Tom Gauld‘s cover illustration for Death at Intervals by José Saramago, who died last week, aged 87. From The New York Times obituary:

[T]he critic James Wood wrote: “José Saramago was both an avant-gardist and a traditionalist. His long blocks of unbroken prose, lacking conventional markers like paragraph breaks and quotation marks, could look forbidding and modernist; but his frequent habit of handing over the narration in his novels to a kind of ‘village chorus’ and what seem like peasant simplicities allowed Saramago great flexibility.”

On the one hand, Mr. Wood wrote, it allowed the writer to “revel in sheer storytelling,” and on the other to “undermine, ironically, the very ‘truths’ and simplicities his apparently unsophisticated narrators traded in.”

Also: Maya Jaggi on Saramago in The Guardian.

On the Record — Jamie Byng has signed a deal to create a “living archive” of Canongate Book’s records at Dundee University:

For Byng, the attraction of the project is that it will be rooted in the present as much as the past. While Canongate promises to respect the privacy of those with whom it is in contact, the overall dream is to create an archive “that will show the company as a living, organic thing. I hope it won’t just give people insights into one publishing house but publishing in general. Or even how – because I want to give access to all the financial stuff – how an independent business can grow.
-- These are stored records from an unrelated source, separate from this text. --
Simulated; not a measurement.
{"formula": "DyTc2", "space_group": "P6_3/mmc", "property": "electric field gradients and quadrupole couplings", "method": {"name": "r²SCAN", "program": "our DFT code", "known_error": "In our tests on 74 crystals, 83 quadrupole couplings of various elements lay typically 10% from the measured ones, and within 25% four times in five, though small ones can be far off."}, "notes": ["The gradients are for atoms at rest. Vzz is the tensor's principal value of largest size. A coupling is the size of eQVzz/h, for the isotope's tabulated quadrupole moment Q (Stone, IAEA, INDC(NDS)-0833, 2021). A site's number counts its element's sites in the structure's order.", "In our tests on five metals of lanthanides with 4f in the core, each relaxed in both codes, our DFT code's and VASP's gradients at atoms other than the lanthanide and Pt differed by up to a quarter, and small ones and their asymmetries by more.", "Any hyperfine field from the 4f moments of Dy is left out.", "The remaining notes are on the crystal's structure and ground state.", "Dy is calculated as trivalent, with its 4f electrons held in the core, so their moment and levels are left out. Its PAW file is pslibrary's, regenerated with an added f projector that was set by agreement with VASP."], "structure": {"cell": {"a": 5.349, "c": 8.81}, "sites": [["Dy", "4f", "1/3", "2/3", 0.0625], ["Tc", "2a", 0, 0, 0], ["Tc", "6h", 0.8288, 0.6576, 0.25]], "relaxed_in": "r²SCAN", "starting_structure": "a calculated one from the Materials Project"}, "values": {"sites": {"Dy": {"Vzz_1e21_V_per_m2": null}, "Tc1": {"Vzz_1e21_V_per_m2": -7.64, "asymmetry": 0.0, "Vzz_axis": "along c", "isotope": "99Tc", "quadrupole_coupling_size_MHz": 23.8, "highest_NQR_line_MHz": 3.97}, "Tc2": {"Vzz_1e21_V_per_m2": -3.23, "asymmetry": 0.51, "Vzz_axis": "at right angles to c", "isotope": "99Tc", "quadrupole_coupling_size_MHz": 10.1, "highest_NQR_line_MHz": 1.64}}}, "ground_state": {"method": "r²SCAN", "program": "our DFT code", "energy_above_hull_meV_per_atom": 0, "magnetic_order_without_4f_moments": "none"}, "notes_on_the_results": {"notes": ["In 10²¹ V/m², Vzz comes out as +1.42 (asymmetry 0.00) at Dy. That isn't given as a value, since the 4f electrons are frozen as a round shell, which leaves out their own gradient.", "At Tc2, a coarser mesh of k-points changes the gradient by 7%.", "By Löwdin's projections, Tc1's d orbitals hold 6.13 electrons, and dxy + dx²−y² − (dxz + dyz)/2 − dz² is +0.16, with z along the axis of Vzz; Tc2's d orbitals hold 6.11 electrons, and dxy + dx²−y² − (dxz + dyz)/2 − dz² is +0.16, with z along the axis of Vzz. These counts move charge from anions to cations, so they compare only between sites with like neighbours, and to about 0.03 electron. A positive imbalance makes Vzz more positive, but uneven p orbitals, which aren't counted, often outweigh it."]}, "run_times": {"this_property": ["Our DFT code, r²SCAN single point with electric field gradients (12 atoms, 1,152 k-points): 13 s on 16 vCPUs (AMD EPYC).", "Our DFT code, r²SCAN single point with electric field gradients (12 atoms, 486 k-points): 16 s on 4 vCPUs (AMD EPYC).", "Our DFT code, r²SCAN single point (12 atoms, 486 k-points): 32 s on 4 vCPUs (AMD EPYC).", "Together these used 6.7 vCPU-minutes."]}}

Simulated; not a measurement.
{"formula": "CuCrSnSe4", "space_group": "Imma", "property": "altermagnetism and spin splitting", "method": {"name": "r²SCAN", "program": "dft", "known_error": "Its classing of a given order agreed with a second analysis for all 137 antiferromagnets in our tests, so it is as sure as the calculated order and structure."}, "notes": ["The values leave out spin–orbit coupling.", "The remaining notes are on the crystal's structure and ground state.", "r²SCAN can choose the wrong magnetic order, or give one to a crystal that really has none."], "caution": "The crystal's structure or ground state is in some doubt; see the notes after the results.", "structure": {"cell": {"a": 7.544, "b": 7.666, "c": 10.693}, "sites": [["Cu", "4e", 0, 0.25, 0.6333], ["Cr", "4c", 0.25, 0.25, 0.25], ["Sn", "4a", 0, 0, 0], ["Se", "8h", 0, 0.0213, 0.2509], ["Se", "8i", 0.2475, 0.25, 0.4891]], "relaxed_in": "r²SCAN", "starting_structure": "a calculated one from the Materials Project"}, "values": {"is_altermagnet": false, "largest_spin_moment_within_a_sphere_μB": 2.92, "best_other_order_less_best_altermagnet_meV_per_magnetic_atom": -28}, "ground_state": {"method": "r²SCAN", "program": "dft", "energy_above_hull_meV_per_atom": 0, "magnetic_order": "antiferromagnetic"}, "notes_on_the_results": {"notes": ["In the calculated order, spins are parallel out to 3.77 Å, and opposed in all of the Cr–Cr pairs at 6.58 Å and in none at 7.54 Å. The real crystal's pattern can be another.", "It isn't an altermagnet, since a translation takes one spin's atoms to the other's, which makes the two spins' bands the same at every k-point. Of the orders that were searched, the best altermagnet lies 28 meV per Cr higher. That compares the best order of each sort on the structure and k-points of the search's rougher runs, and so leaves out what each gains by relaxing.", "The remaining notes are on the crystal's structure and ground state.", "The ground state's band edges weren't searched for again with spin–orbit coupling, so its gap with that may be too wide.", "Calculated moments can open a gap as narrow as this crystal's in one that is really a metal, as r²SCAN's do in TaSe₂, though a real gap may also be wider."]}}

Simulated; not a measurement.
{"formula": "Ca8AuP5", "space_group": "I-4", "property": "spin–orbit splittings at the band edges", "method": {"name": "r²SCAN with spin–orbit coupling", "program": "dft", "known_error": "In our tests on 11 semiconductors with no atom heavier than tellurium, r²SCAN's split-off energies were typically 5% under the measured ones (in Carrier and Wei, arXiv:cond-mat/0403409), while its gaps are usually too narrow, and its spin splittings have had only one test against measurement (Sakano et al., arXiv:1205.3005)."}, "notes": ["The bands, and so the gap, were made self-consistent with spin–orbit coupling, with no atom moved.", "Coordinates of k are in the reciprocal axes of the conventional cell.", "The remaining notes are on the crystal's structure and ground state.", "The gap in r²SCAN is typically 20 to 30% too narrow, by our tests.", "With spin–orbit coupling a gap in r²SCAN is usually too narrow, so it needn't be nearer the real one than the gap without."], "structure": {"cell": {"a": 8.809, "c": 8.7}, "sites": [["Ca", "8g", 0.0695, 0.1911, 0.3175], ["Ca", "8g", 0.0741, 0.3339, 0.9432], ["Au", "2a", 0, 0, 0], ["P", "2c", 0, 0.5, 0.25], ["P", "8g", 0.1355, 0.2524, 0.6304]], "relaxed_in": "r²SCAN", "starting_structure": "a guess, made by putting other elements into another crystal's structure, and relaxing or resizing it with learned potentials"}, "values": {"r²SCAN_gap_without_the_coupling_eV": 1.36, "r²SCAN_gap_with_the_coupling_eV": 1.08, "valence_top_at": "near k = (0.04, 0.21, 0)", "conduction_bottom_at": "near k = (0.65, 0, 0.15)", "valence_spin_splitting_meV": 19, "valence_spin_splitting_coefficient_α_eV_Å": "under 0.05", "conduction_spin_splitting_meV": 400}, "ground_state": {"method": "r²SCAN", "program": "dft", "energy_above_hull_meV_per_atom": 0, "magnetic_order": "none"}, "notes_on_the_results": {"notes": ["Without the coupling, neither edge is a threefold level that lies clear of the other bands, so no split-off energy is given.", "Spins at the valence edge: the band's two branches lie 19 meV apart. The edge lies 0.152 Å⁻¹ from Γ, where time reversal makes them meet, and 7.2 meV higher than the band there. Near Γ they have no splitting that is linear in k, or one with a coefficient under 0.05 eV Å. The fit gives about 0.020, which is too small to be resolved here.", "Spins at the conduction edge: the band's two branches lie 397 meV apart. The edge is a valley away from the k-points at which time reversal makes them meet, so it has no linear coefficient. Of such points the band comes nearest to the edge at the zone-boundary point k = (0.5, 0, 0.5), 127 meV higher, near which its branches part by 2αk, with α of 1.17 eV Å roughly along [0 0 1], 0.34 roughly along [0 1 0], and next to nothing at right angles to both."]}, "run_times": {"this_property": ["r²SCAN+SOC single point with band energies (14 atoms, 3×3×3 k-mesh, with a search for the band edges over many further k-points): 29 s on 16 vCPUs (AMD EPYC)."]}}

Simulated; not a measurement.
{"formula": "NaTlReCl6", "space_group": "P-31c", "property": "electric field gradients and quadrupole couplings", "method": {"name": "r²SCAN+rVV10", "program": "dft", "known_error": "In our tests on 74 crystals, none a known magnet or with a U, 83 quadrupole couplings lay typically 10% from the measured ones, but small ones can be far off, and in four salts with nearly degenerate d orbitals Fe's Mössbauer splittings were mostly 1.6 to 3 times too large."}, "notes": ["The gradients are for atoms at rest. Vzz is the tensor's principal value of largest size. A coupling is the size of eQVzz/h, for the isotope's tabulated quadrupole moment Q (Stone, IAEA, INDC(NDS)-0833, 2021). The gradients are calculated with harder PAW data than usual, which can change the gradients at elements other than Re by about a tenth.", "Spin–orbit coupling is left out, which can move the gradients at and beside Tl and Re. In our tests it moved some heavy elements' by next to nothing, and Bi's in Bi₂Se₃ by over half.", "The gradients are those of the magnetic state, whose order, uneven filling of the orbitals or slight distortion can give a site a gradient or an asymmetry that the structure's symmetry forbids. Where it makes a site's atoms differ, the largest is given. An NQR line leaves out the hyperfine field of that order, which would split it.", "The remaining notes are on the crystal's structure and ground state.", "Without a U, the gap in r²SCAN+rVV10 of a compound with moments on an open d shell can be several times too narrow.", "With spin–orbit coupling a gap in r²SCAN+rVV10 is usually too narrow, so it needn't be nearer the real one than the gap without.", "The magnetic orders were compared without spin–orbit coupling, which is strong on Re, and can change which is lowest.", "r²SCAN+rVV10 can choose the wrong magnetic order, or give one to a crystal that really has none."], "caution": "The crystal's structure or ground state is in some doubt; see the notes after the results.", "structure": {"cell": {"a": 6.817, "c": 12.764}, "sites": [["Na", "2c", "1/3", "2/3", 0.25], ["Tl", "2b", 0, 0, 0], ["Re", "2d", "2/3", "1/3", 0.25], ["Cl", "12i", 0.044, 0.3927, 0.6421]], "relaxed_in": "r²SCAN+rVV10", "starting_structure": "a calculated one from the Alexandria database"}, "values": {"sites": {"Na": {"Vzz_1e21_V_per_m2": 0.39, "asymmetry": 0.01, "isotope": "23Na", "quadrupole_coupling_size_MHz": 0.97, "highest_NQR_line_MHz": 0.485}, "Tl": {"Vzz_1e21_V_per_m2": -1.82, "asymmetry": 0.07}, "Re": {"Vzz_1e21_V_per_m2": -0.49, "asymmetry": 0.29, "Vzz_axis": "along c", "isotope": "187Re", "quadrupole_coupling_size_MHz": 22.8, "highest_NQR_line_MHz": 6.74}, "Cl": {"Vzz_1e21_V_per_m2": 15.2, "asymmetry": 0.18, "isotope": "35Cl", "quadrupole_coupling_size_MHz": 30.1, "highest_NQR_line_MHz": 15.1}}}, "ground_state": {"method": "r²SCAN+rVV10", "program": "dft", "energy_above_hull_meV_per_atom": 64, "magnetic_order": "antiferromagnetic"}, "notes_on_the_results": {"notes": ["By Löwdin's projections, Re's d orbitals hold 5.27 electrons, and dxy + dx²−y² − (dxz + dyz)/2 − dz² is +0.02, with z along the axis of Vzz. These counts move charge from anions to cations, so they compare only between sites with like neighbours, and to about 0.03 electron. A positive imbalance makes Vzz more positive, but uneven p orbitals, which aren't counted, often outweigh it.", "The remaining notes are on the crystal's structure and ground state.", "The ground state's band edges weren't searched for again with spin–orbit coupling, so its gap with that may be too wide."]}, "run_times": {"this_property": ["r²SCAN+rVV10 single point with electric field gradients (36 atoms, 54 k-points, spin-polarised, 800 eV cutoff): 5.8 min on 16 vCPUs (Intel Xeon).", "r²SCAN+rVV10 single point (36 atoms, 54 k-points, spin-polarised): 3.0 min on 16 vCPUs (Intel Xeon).", "Together these used 2.4 vCPU-hours."]}}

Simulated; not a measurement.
{"formula": "Ag14InBi", "space_group": "P4/mmm", "property": "electric field gradients and quadrupole couplings", "method": {"name": "r²SCAN", "program": "dft", "known_error": "In our tests on 74 crystals, 83 quadrupole couplings of various elements lay typically 10% from the measured ones, and within 25% four times in five, though small ones can be far off."}, "notes": ["Spin–orbit coupling is left out, which can move the gradients at and beside In and Bi. In our tests it moved some heavy elements' by next to nothing, and Bi's in Bi₂Se₃ by over half."], "caution": "Some of these results are doubtful; see the notes after them.", "structure": {"cell": {"a": 6.003, "c": 8.162}, "sites": [["Ag", "1a", 0, 0, 0], ["Ag", "1c", 0.5, 0.5, 0], ["Ag", "2e", 0, 0.5, 0.5], ["Ag", "2f", 0, 0.5, 0], ["Ag", "8r", 0.2458, 0.2458, 0.2393], ["In", "1b", 0, 0, 0.5], ["Bi", "1d", 0.5, 0.5, 0.5]], "relaxed_in": "r²SCAN", "starting_structure": "a calculated one from the Alexandria database"}, "values": {"sites": null}, "ground_state": {"method": "r²SCAN", "program": "dft", "energy_above_hull_meV_per_atom": 43, "magnetic_order": "none"}, "notes_on_the_results": {"notes": ["The gradients are for atoms at rest. Vzz is the tensor's principal value of largest size, in 10²¹ V/m², and η its asymmetry. C_Q is the size of eQVzz/h, for ²⁰⁹Bi, which has spin 9/2 and Q = −422 mb (arXiv:2503.19488). A site's number counts its element's sites in the structure's order. None is given as a value, since a gradient at Bi didn't settle.", "The gradient at Bi didn't settle, since its Vzz of about +1.69 changes by 2.83 on a coarser mesh of k-points.", "Vzz at other sites: Ag1 +0.86, Ag2 +3.06, Ag3 −2.02, Ag4 +0.31, Ag5 −1.71, In +0.28. Vzz at Ag4 and In is unsure, since it changes much with the k-points.", "At another element's site that isn't called unsure, a coarser mesh of k-points may change the gradient by up to a quarter, or by 0.04 × 10²¹ V/m² where it is small."]}, "run_times": {"this_property": ["r²SCAN single point with electric field gradients (16 atoms, 640 k-points, 800 eV cutoff): 92 s on 16 vCPUs (Intel Xeon).", "r²SCAN single point with electric field gradients (16 atoms, 294 k-points, 800 eV cutoff): 3.0 min on 4 vCPUs (Intel Xeon).", "Together these used 36 vCPU-minutes."]}}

This business is constantly evolving, never sitting still: every day there’s a huge amount going on not just within Canongate but with all the writers we’re dealing with.”

Alphabet Soup — Author Susan Orlean‘s editorial A to Z  in The New Yorker:

I could go on, about how I left Publishing House X for Publishing House Y because I was still scared of Editor F, and how at Publishing House Y I managed to get three books written there working with Editor G—who assured me that he would never leave, and this was almost true, except for a brief period when he did, in fact, leave, but then he came back—and then the head of Publisher Y got fired, and eventually I left and then Editor F left, and then I was working with Publisher Z, and then the head of Publisher Z left, and then I left Publisher Z to go back to Publisher W, because the person now running it was an old friend from the magazine world, who I knew would never leave, but you might think I was exaggerating. But I’m not.

[Mimes being on the Internet] — James Murphy of LCD Soundsystem interviewed at Pitchfork. This gives me hope (via The Awl):

I just think it takes a couple decades to kind of clear your brain now. So it makes more sense to me that I could find my footing when I was 30 instead of when I was 19. It seems a little more clear. You know, novelists are older now. Things are happening later in people’s lives. They’re kind of living lives and then creating things about the lives they’ve lived. Rather than being an artiste at an early age and coming out with a ball of fire. That energy has been co-opted because you haven’t immunized yourself yet against media. It’s easier to get swept up things then take a couple of years to get over your, like, indie rock hangover.